The Justice Department could get a federal court to re-instate preclearance on specific states for specific reasons. OK, Section 4 is most likely gone for good, so Section 5 (preclearance) doesn't function automatically. But there's still Section 3c, containing what for some reason is called the "pocket trigger". Translating from the legalese: If the Attorney General wins a voting-rights case in federal court against some state, the court can do more than just reverse whatever discriminatory practice the state had instituted; it can also "retain jurisdiction" over that state's voting laws "for such period as it may deem appropriate".

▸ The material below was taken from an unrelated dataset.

First-principles data

Mo0.75W0.25Se2 (space group No. 194), random solid solution by r2SCAN+rVV10 => energy of mixing -1.0 meV atom⁻¹, regular-solution interaction parameter -0.016 eV per shared site, mass density 7.39 g/cc, deviation from Vegard's law, (V − V_Vegard)/V_Vegard 0.0 %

In short, what the Jim Crow states were doing fifty years ago can no longer justify preclearance. But if a court finds a state is doing something bad right now, and if it believes that new bad things are likely to keep happening in that state, it can re-institute preclearance for that state.

On July 25, Attorney General Holder announced he would take this path, and his test case is Texas, where there is an ongoing lawsuit about redistricting and alleged attempts to gerrymander Hispanics out of their fair representation in the legislature. Holder also plans to challenge the Texas photo-ID law, which the Justice Department had blocked under the now-inapplicable Section 5. ( Texas' photo-ID law is particularly insidious. Yes, you can get a free state ID card if you don't already have a drivers' license; but in the heavily-Hispanic parts of the state, you might have to get somebody to drive you 100 miles to the nearest office that can issue such an ID. The Justice Department charges that 1.5 million eligible Texas voters lack photo IDs, while Texas counters that "only" 795,000 do. And a gun permit is considered adequate ID for voting, but a University of Texas student ID isn't.)

Eventually, one such case is going to get back to the Supreme Court, and then we'll find out something about our five conservative justices: Do they just dislike Section 4 of the Voting Rights Act? Or do they dislike the voting rights Section 4 protected?